TEXT UNDER STUDY:
For the second step (env_obj)

aggout_mean$env_obj |>
  bind_rows(aggout_med$env_obj) |>
  bind_rows(aggout_geo$env_obj) |>
  dplyr::filter(scenario == "base" & SWSDLName == "Lachlan") |>
  dplyr::mutate(unique_obj = paste0(env_obj, gauge, planning_unit_name)) |>
  # clean names
  plot_outcomes(
    outcome_col = "ewr_achieved",
    y_col = "unique_obj",
    x_col = "aggfun_1",
    plot_type = "heatmap",
    colorset = "ewr_achieved",
    pal_list = "grDevices::Viridis",
    facet_col = "SWSDLName"
  ) +
  theme(axis.text.x = element_text(angle = 45, hjust = 1))

That is a bit weird, because what we really want to do is combine those env_objs across gauges. Which is exactly what step three does:

For the third step (space)

aggout_mean$sdl_units |>
  bind_rows(aggout_med$sdl_units) |>
  bind_rows(aggout_geo$sdl_units) |>
  dplyr::filter(scenario == "base") |>
  # clean names
  plot_outcomes(
    outcome_col = "ewr_achieved",
    y_col = "env_obj",
    x_col = "aggfun_1",
    plot_type = "heatmap",
    colorset = "ewr_achieved",
    pal_list = "grDevices::Viridis",
    facet_col = "SWSDLName"
  )

For a bit different presentation, let’s also plot that as

aggout_mean$sdl_units |>
  bind_rows(aggout_med$sdl_units) |>
  bind_rows(aggout_geo$sdl_units) |>
  dplyr::filter(scenario == "base") |>
  # clean names
  plot_outcomes(
    outcome_col = "ewr_achieved",
    x_col = "env_obj",
    colorset = "aggfun_1",
    pal_list = "ltc::trio2",
    facet_row = "SWSDLName",
    position = "dodge"

WORK INSTRUCTIONS:
In the text under study, which SWSDLName value does the filter in the code for the second step (env_obj) keep?

EXTRACTED ENTRIES:
{"compound": "YB2C", "space_group": "Pbam, orthorhombic", "method": "r2SCAN", "magnetization M [μB per atom]": 0.00}
{"compound": "IrPt2B2", "space_group": "P63/mmc, hexagonal", "method": "r2SCAN", "magnetization M [μB per atom]": 0.00}
{"compound": "carbon dioxide", "space_group": "Cmce, orthorhombic", "method": "PBE0", "magnetization M [μB per atom]": 0.00}
{"compound": "LiMn2AsO6", "space_group": "R3, rhombohedral", "method": "r2SCAN", "magnetization M [μB per atom]": 0.20}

In2GaAl2N5 (Imm2, #44) by GW (G₀W₀@PBEsol) → theoretical direct gap E_g,dir 2.022 eV
M'-type yttrium tantalate, ε_biax = +2% in the (100) plane by HSE06+BSE → exciton binding energy (lowest direct state) 1.080 eV, real part of the complex refractive index at 589 nm with excitonic effects 2.177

[rVV10] krypton (Kr) in Fm-3m: E − E_hcp = 0.02 meV/atom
Simulation summary

## TaNbSe2Te2 in P-6m2, point defect As(Se), 1-in-8 replacement
PBE+D3(BJ) results
density of states within about 0.4 eV of the Fermi energy: 0.699 states/eV per atom

## Sc4YN5 in C2/m, neutral N vacancy (next to 4 Sc and 2 Y), 50-atom cell
r²SCAN+D3(BJ) results
calculated width of the largest electronic gap close to E_F: 0.672 eV
calculated HOMO-LUMO gap: 0.000 eV

## BiSeCl in Pnma
PBE results
remark: doubtful: this method may have relaxed the cell to another structure than the given one
atomic volume: 34.8 Å3/atom

## W3Mo4 in R3m, point defect Cr(W) (next to 4 Mo and 4 W), 1-in-12 replacement
rVV10 results
remark: doubtful: it includes the strain energy of another functional's geometry
substitution energy: 0.32 eV

## Ta2NbCN2 in Amm2, (010) slab, 13.7 Å thick film
r2SCAN results
density of states within about 0.2 eV of the Fermi energy: 0.338 states/eV per atom

## InGa4AlN6 in Cm, neutral Ga vacancy (site 2 of 4), 36-atom cell
LDA results
mean outward NN displacement Δr around the defect: 0.178 Å
maximum host-atom displacement: 0.217 Å

## AlSb, (110) slab, 13.2 Å thick film
PBEsol+D3 results
remark: doubtful: it includes the strain energy of another functional's geometry
surface energy per unit area: 0.77 J/m2

## hexagonal close-packed Na
r²SCAN+D3(BJ) results
calculated VBM–CBM gap: 0.00 eV
experiment: Na (bcc, Im-3m): band gap = 0 eV (a metal, no gap)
Computed values

3R-LaCuO2 by PBEsol+D3(BJ) (remark: without LO-TO splitting) -> highest zone-center phonon 651 cm⁻¹; vs measured: highest zone-centre phonon 652 cm⁻¹ (3-layer polytype, powder, Raman)
RbCsAg3AuAs2 (Cm) by HSE (remark: without LO-TO splitting) -> highest zone-center phonon 289 cm⁻¹
SrMgTl2Cl6 (R-3) by HSE (remark: without LO-TO splitting) -> highest zone-center phonon 257 cm⁻¹
Na2CdZn3AlGaS8 (P1), in the unit cell of Ag2CdZn3AlGaS8 by r²SCAN (remark: without LO-TO splitting) -> highest zone-center phonon 465 cm⁻¹
full-Heusler HfCo2Ga, uniaxially strained by -3% along [111] by HSE (remark: doubtful; without LO-TO splitting) -> highest zone-center phonon 235 cm⁻¹
Mn3Pb (Pm-3m) by SevenNet-0 (machine-learned potential) (remark: not the ground state; without LO-TO splitting) -> highest zone-center phonon 192 cm⁻¹
Ga3BN3As (P3m1) by r²SCAN (remark: without LO-TO splitting) -> highest zone-center phonon 887 cm⁻¹
MgCoB (P4/nmm) by PET-OMat-S (machine-learned potential) (remark: without LO-TO splitting) -> highest zone-center phonon 526 cm⁻¹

Computed values

| Crystal | Space group | Method | Energy separation between the two highest valence bands [eV] |
|---|---|---|---|
| Rb2MgSnS4 | I-4 | r2SCAN+rVV10 | 0.20 |
| C16H11NOS2 | P-1 | r2SCAN+rVV10 | 0.07 |
| CsK2CuS2 | Pnnm | r2SCAN+rVV10 | 0.00 |
| C₁₀H₁₃BrN₂O₄ | No. 4 | r2SCAN+rVV10 | 0.09 |
| Tl2SrF8 | C2/m | r2SCAN | 0.02 |
| CaSn(PO₄)₂ | No. 12 | r2SCAN | 0.33 |
| Y₄OsCl₄ | No. 15 | r2SCAN+rVV10 | 0.02 |
| KTlSeO₄ | No. 63 | r2SCAN | 0.00 |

formula; symmetry; functional; result; experimental value
Pr3TaO4I6; P6_3/m; r2SCAN+rVV10; "density 6.13 g/cm^3; decomposition energy ΔEd (compound minus competing phases) 41 meV/atom"; -
ZrMoN2; R-3m; r2SCAN meta-GGA; "density 8.10 g/cm^3; decomposition energy ΔEd (compound minus competing phases) 218 meV/atom; energy of cohesion 6.28 eV/atom; density of states at the Fermi level 0.50 per eV per atom"; -
Ti2Mn; I4/mmm; r2SCAN meta-GGA; "density 5.66 g/cm^3; decomposition energy ΔEd (compound minus competing phases) 25 meV/atom; energy of cohesion 4.26 eV/atom; density of states at the Fermi level 0.68 per eV per atom"; -
Cr3Pd13; Amm2; r2SCAN meta-GGA; "density 10.80 g/cm^3; decomposition energy ΔEd (compound minus competing phases) 11 meV/atom; energy of cohesion 4.09 eV/atom; density of states at the Fermi level 1.26 per eV per atom"; -
Cs3AuPb4; Pmmn; r2SCAN meta-GGA; "density 6.47 g/cm^3; decomposition energy ΔEd (compound minus competing phases) -33 meV/atom; energy of cohesion 2.49 eV/atom"; -
delafossite CuGaO2; R-3m; r2SCAN+rVV10; "density 6.36 g/cm^3; decomposition energy ΔEd (compound minus competing phases) -10 meV/atom; energy of cohesion 4.77 eV/atom"; density = 6.034 g/cm³ (X-ray)
Mo; Im-3m; r2SCAN meta-GGA; "density 10.18 g/cm^3; decomposition energy ΔEd (compound minus competing phases) -2 meV/atom; energy of cohesion 5.62 eV/atom; density of states at the Fermi level 0.55 per eV per atom"; density = 10.2 g/cm³ (bcc, 298 K), cohesive energy = 6.88 eV per atom (heat of sublimation)
CaAg4Al2; I4/mmm; r2SCAN meta-GGA; "density 6.73 g/cm^3; decomposition energy ΔEd (compound minus competing phases) 14 meV/atom; energy of cohesion 3.19 eV/atom; density of states at the Fermi level 0.29 per eV per atom"; -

DFT results

According to r2SCAN+D3(BJ), W2S2SeTe [P3m1] (-1% biaxial strain in the (0001) plane) has a strain normal to the (0001) plane of 0.392 %.
According to SOGGA, C₁₆H₄₈Ge₄Tl₂P₂ [P1̄] (remark: doubtful) has a hole mass (harmonic mean over directions) of 8.651 m_e.
According to GGA-PBEsol, Ga2NP [Cm] has a formation energy of -0.3 eV/atom.
At the LDA level, NbNiCo₂ [P4/mmm] shows a density of states within about 0.2 eV of the Fermi level of 0.921 states/eV per atom, a mean Fermi velocity of 2.116 10⁵ m/s, a spin polarisation near the Fermi level of -20.80 % and a largest spin moment on one atom of 0.249 μB.
According to r²SCAN, KHf₂PbO₆ [C2/c] (remark: doubtful) has a formation energy of -2.7 eV/atom.
At the GGA-PBEsol level, NbCr₂MnO₈ [Cm] shows a density of states within about 0.4 eV of the Fermi level of 0.292 states/eV per atom, a spin polarisation near the Fermi level of 61.48 % and a largest spin moment on one atom of 2.755 μB.
At the r²SCAN level, ScMn₂Al₅ [I4/mmm] (+1.6% equibiaxial strain in (001)) shows a magnetic moment of 0.0 μB/atom.
At the GGA-PBEsol level, SiSn [P4122] shows a computed band gap of 0.0 eV.
According to MACE-MPA-0 (machine-learned potential), Ge₇S₂Se₂Te₃ [R3̄m] has a formation energy of -0.1 eV/atom.
According to r²SCAN, Ge5Si7C4 [Pm] (+1% uniaxial strain along [001]) has a longest distance from Ge to its first shell of neighbours of 2.399 Å and a mean transverse strain of -0.236 %.
According to GGA-PBEsol, ordered Sr₂Zn₀.₅Cd₀.₅Si₂OS₆ [P4̄] (uniaxially strained by +3% along [100], zero transverse strain) has an energy relative to the unstrained cell of 4.905 meV/atom and a uniaxial stress, positive in tension of 2.310 GPa.
According to GGA-PBEsol, Nb₂MnFeIr₂Al₂ [P4̄m2] has a magnetic moment of 0.1 μB/atom.
According to HSE, LaNi [Cmcm] has a density of states within about 0.2 eV of the Fermi level of 0.621 states/eV per atom and a mean Fermi velocity of 5.220 10⁵ m/s.
According to GGA-PBEsol, Sc₄RuAg₃ [P4/mmm] has a volume of 18 Å³/atom.
At the HSE level, ordered Ba₀.₅Sr₀.₅GaF₅ [C2] shows a formation energy of -3.4 eV/atom.
At the MACE-MPA-0+D3(BJ) (machine-learned potential) level, Ga₂STe₂ [C2/m] (strained +1.2% in shear between [001] and [010]) shows an energy relative to the unstrained cell of 0.120 meV/atom and a shear stress of 0.107 GPa.
According to r²SCAN, Co₃Pt [I4/mmm] has a density of states within about 0.2 eV of the Fermi level of 0.887 states/eV per atom, a spin polarisation near the Fermi level of -69.68 % and a largest spin moment on one atom of 2.008 μB.
At the GGA-PBEsol level, CaZn₂O₃ [Immm] (under 20 GPa pressure) shows a volume of 10 Å³/atom.
At the r²SCAN level, Fe₄CoBi₄ [I4/m] (lattice parameters set to Fe₄CoSb₄ values) shows a density of states within about 0.2 eV of the Fermi level of 0.431 states/eV per atom, a spin polarisation near the Fermi level of -1.83 % and a largest spin moment on one atom of 2.778 μB.
At the MACE-MPA-0 (machine-learned potential) level, Ca₃ScNSb₂ [Immm] shows a volume of 25 Å³/atom.
According to EAM (force field), NiAu₂ [Cmmm] (Cmmm atomic arrangement) (remark: doubtful: it relaxed to a cell whose proportions differ from the given one's by over 8%) has a transverse speed of sound in a polycrystal of 1.516 km/s and an elastic Debye temperature of 206.2 K.
According to HSE12s, LuInH4F2 [I4/mmm] has a computed band gap of 3.3 eV.
According to SevenNet-0 (machine-learned potential), LiSc₂NbO₆ [P2₁/c] has a lowest optical phonon at the zone centre (negative if imaginary) of -55.09 cm⁻¹.
At the GGA-PBEsol level, SrCuMnGe₂ [I4̄m2] (remark: without LO-TO splitting) shows a highest zone-center phonon of 248 cm-1.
Calculated properties

Task: estimate the TPSS result for Pd2GeSb (Pmc2_1) (remark: doubtful: it includes the strain energy of another functional's geometry).
Answer: ΔEf -0.4 eV per atom

Q: What does hybrid DFT (HSE06) give for scheelite calcium wolframate (under uniaxial strain of -2% in the [001] direction)?
A: The calculated bandgap is 5.8 eV.

Q: What does HISS give for Na2CsNbO4 (I-42m) (under biaxial strain of -3% in the (001) plane) (remark: without LO-TO splitting)?
A: The highest phonon wavenumber at q = 0 (without LO–TO splitting) is 865 1/cm.

Task: estimate the DFT (r2SCAN) result for Pb2SnZnS4 (Pm).
Answer: ΔEf -0.6 eV per atom

Task: estimate the rev-vdW-DF2 result for ordered Sn1.5Ge1.5Pb (R3m).
Answer: volume per atom 33 Å³ per atom

Q: What does PET-OMat-S (machine-learned potential) give for Cd4SSe2Te (P3m1)?
A: The frequency of the lowest Γ-point optical mode (negative values denote imaginary frequencies) is 26.74 1/cm, the average lattice thermal conductivity at room temperature is 4.109 W/mK, the κL (⊥ c, 300 K) is 4.307 W/mK, the lattice thermal conductivity in the c direction at room temperature is 3.711 W/mK and the mean phonon thermal conductivity κph at room temperature, excluding phonon-isotope scattering is 4.167 W/mK.

Task: estimate the hybrid DFT (HSE06) result for FePt4 (I4/m).
Answer: isotropic aggregate VS 1.849 km/s and Debye temperature from elastic constants 252.5 K

Q: What does hybrid DFT (HSE06) give for Ba3SrBi2O (Immm)?
A: The density is 6.189 g cm⁻³, the average distance from each atom to its closest neighbor is 3.030 angstrom, the a is 5.175 angstrom, the lattice constant b is 5.249 angstrom, the lattice parameter c is 18.44 angstrom and the average Ba nearest-neighbor distance is 2.939 angstrom.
Calculated properties

Compound; Space group; Case; Theory; Result; experiment
delafossite PdCoO2; R-3m; P substituting for O, 1 in 14; DFT-r2SCAN; density of states within about 0.4 eV of the Fermi energy 0.326 states/eV per atom; -
Bi2Pd; I4/mmm; -; PBE+D3(BJ); "density of states within about 0.2 eV of the Fermi energy 0.398 states/eV per atom; mean Fermi speed 9.151 10⁵ m/s"; -
orthorhombic BaSi2; Pnma; As substituting for Si (site 3 of 3), 1 in 16; DFT (LDA); "computed largest gap near E_F 0.712 eV; computed energy gap between occupied and unoccupied states 0.000 eV"; undoped BaSi2 (Pnma): band gap 1.24 eV (diffuse reflectance)
hafnium germanate; Cmmm; neutral missing O atom (V_O) (next to 1 Ge and 2 Hf), 24-atom cell; DFT-PBE; "average outward relaxation of the first-neighbor shell around the defect -0.113 Å; maximum host-atom displacement Δr_max 0.538 Å"; -
MoAlSi; P3212; -; MS2; density of states within about 0.4 eV of the Fermi energy 0.438 states/eV per atom; -
ZrSiC2; P63mc; (10-10) surface, 5.7 Å film; DFT-PBE; CBM depth below vacuum 2.5 eV; -
Na3In2CoO6; C2/m; (010) surface, 14.1 Å film; DFT-PBEsol; CBM depth below vacuum 3.2 eV; -
CoNiSi4; C2/m; (100) surface, 12.4 Å film; MACE-MPA-0 (machine-learned potential); surface energy 1.3 J/m2; -
Fe2Ni; I4/mmm; (110) surface, 5.2 Å film; DFT-PBEsol; "density of states within about 0.2 eV of the Fermi energy 1.080 states/eV per atom; spin polarisation of the electronic states near the Fermi level -66.58 %; maximum site-projected spin moment 2.844 μ_B"; -
rubidium hexafluorostannate; P-3; -; HSE06@PBE; "computed largest gap near E_F 7.594 eV; computed energy gap between occupied and unoccupied states 7.594 eV"; -
bridgmanite (magnesium metasilicate); -; -; rigid-ion Morse (force field); mean atomic volume 9 Å³ per atom; volume 8.13 Å³/atom (diffraction)
Sn2S3Se; Ima2; neutral interstitial S (S_i), 24-atom cell; DFT-PBE; maximum host-atom displacement Δr_max 1.194 Å; -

WRITTEN SOLUTION:
"Lachlan"